Thursday, August 31, 2006

Texture creation from multiple photos

When creating a 3D model from photos, you of course want some textures for the walls etc. However, when taking photos of the building you wish to model, some parts of the buildings may be occluded buy other objects, such as trees, cars or other buildings. If this is the case from all angles you take the photos from, you'll probably want to get rid of the occluding objects when creating the textures, so you only get the pixels which are actually showing the wall. One option, which I wouldn't recommend, is to take the average colour values showing the wall. Another option could be to detect the occluding object, and not use those pixels when taking pixel values from that particular view. The method used in my project was the following:
  • Get the homographies between different views from point correspondences - where the simplest method uses four clicks in the corners of the wanted texture. Using only four point might give a lower accuracy on the homography, but gives good enough results for an architectural scene, where you don't go too close to the buildings.
  • For each pixel in the wanted texture:
    1. Find corresponding coordinate in in each clicked image (using the homographies).
    2. Put the pixel values for the coordinate in a histogram.
    3. Find the maximum occurence value in the histogram, thereby determining the value of the texture coordinate.

Reconstruction plans

Today I'm really sick, so I decided to stay home and start programming some of the ideas I've gotten from all my studying the last two weeks.

I'll start by creating an interface where people can click on two photos, to use corresponding points for reconstructing a building. In the background, I'll be using some of the stuff I mentioned in the previous post, to find the movements of the camera.

To find the camera position and rotation, I'll be using RANSAC or the 8-point algorithm to get the Fundamental Matrix (F), and then use the Intrinsic camera parameters to get the Essential matrix (E). From this, the rotation and translation of the cameras will be derived.

The reconstruction of 3D points depends on prior scene and camera knowledge. If the camera parameters hadn't been known from calibration, the reconstruction could only be known up to an unknown projective transformation of the environment. The intrinsic parameters gives us the possibility to reconstruct up to an unknown scaling factor, while an unambiguous reconstruction can be done if both intrinsic and extrinsic are known (for example if you have architectural plans available).

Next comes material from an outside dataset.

When CaSrSTe (R3m) is calculated with PBEsol, the harmonic mean of the directional hole effective masses is 0.390 m_e, the modulus of rigidity (Hill average) is 28.98 GPa, the E_VRH is 71.84 GPa, the elastic constant C11 is 80.71 GPa and the elastic constant C12 is 25.18 GPa. We ran r2SCAN on RbNa2AgSO (No. 31) (remark: doubtful) and found that its harmonic mean of the directional hole effective masses is 2.282 m_e. When KBiSTe (No. 160) is calculated with LDA (remark: doubtful), the harmonic mean of the directional hole effective masses is 0.333 m_e. We ran PBEsol on BaMgSe2O6 (No. 148) and found that its harmonic mean of the directional hole effective masses is 2.907 m_e, its modulus of rigidity (Hill average) is 26.25 GPa, its E_VRH is 68.90 GPa, its elastic constant C11 is 143.4 GPa and its elastic constant C12 is 55.29 GPa. When RbO (No. 71) (using the CsO cell parameters) is calculated with PBEsol, the harmonic mean of the directional hole effective masses is 3.823 m_e. When K2LaYTe4 (No. 10) is calculated with PBEsol, the harmonic mean of the directional hole effective masses is 0.401 m_e, the modulus of rigidity (Hill average) is 16.69 GPa, the E_VRH is 41.85 GPa, the highest Γ-point phonon frequency of the simulation cell is 166.8 cm⁻¹, the Poisson's ratio ν_H in the Hill approximation is 0.254 and the longitudinal wave speed c_L in a polycrystal is 3.276 km s⁻¹. We ran r2SCAN on GaB3PAs3 (No. 8) and found that its harmonic mean of the directional hole effective masses is 0.232 m_e. When ZrTeS4 (No. 10) is calculated with MGGAC, the harmonic mean of the directional hole effective masses is 0.235 m_e. We ran LDA on CdSb2PbO6 (No. 146) and found that its harmonic mean of the directional hole effective masses is 2.366 m_e. When HfSe2Br2 (No. 2) is calculated with HLE17 (remark: doubtful), the harmonic mean of the directional hole effective masses is 2.023 m_e. We ran WC on Sn2Pb3GeTe6 (P1) (remark: doubtful) and found that its harmonic mean of the directional hole effective masses is 0.082 m_e. We ran AM05 on Fr2CaZnI6 (No. 164) and found that its harmonic mean of the directional hole effective masses is 1.079 m_e.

In the situation with calibrated cameras, but unknown scene parameters (such as 3D point locations, scale, rotation etc.), we don't know the baseline of the system and can therefore not recover the true scale of the viewed scene. If we know the distance between two points in the scene, we can at least recover the scaling factor to which the reconstruction is unique.

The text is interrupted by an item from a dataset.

First-principles data

Pd3(AsO4)2 in P-1, no. 2 / r²SCAN / phonon free energy at 50 K 71 meV/atom / phonon free energy at 100 K 69 meV/atom / phonon free energy at 200 K 59 meV/atom / phonon free energy at 298 K 41 meV/atom / phonon free energy at 600 K -47 meV/atom / phonon free energy at 1000 K -219 meV/atom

Crystal & Functional & Interfacial work of separation [J m⁻²] & Minimum interfacial distance [angstrom] & Interface dipole (ID) [eV] \\
\hline
P41212 TeO2(100)/C2/c Lu2SiO5(11-1) interface & r2SCAN+rVV10 & 1.02 & 2.17 & 0.19 \\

Wednesday, August 30, 2006

3D Reconstruction from Photos

Something I thought would be a simple problem turned out not to be - but mostly because of my own clumsyness. I just noticed a function in OpenCV that I could've used instead of spending time on programming it myself.

I found that through OpenCV, I can use the fundamental matrix - retrieved from at least seven point matches in two photos - and take the SVD (Singular Value Decomposition) on that as a step to find rotation and translation of points in the photos. Since I didn't at first find the SVD in OpenCV, I clumsily assumed that it wasn't in the library. After a day, I accidentaly came across it, but in what seems to be a slower version - cvmSVD() - instead of what I just found, the cvSVD() function :-)

I'll now find the fundamental matrix from point matches, use the internal camera parameters to normalize it into the Essential Matrix, and then use SVD to find the rotation and translation...

We'll see how it works - at least it gave me hope to be done in two weeks, like I had planned to from start :-)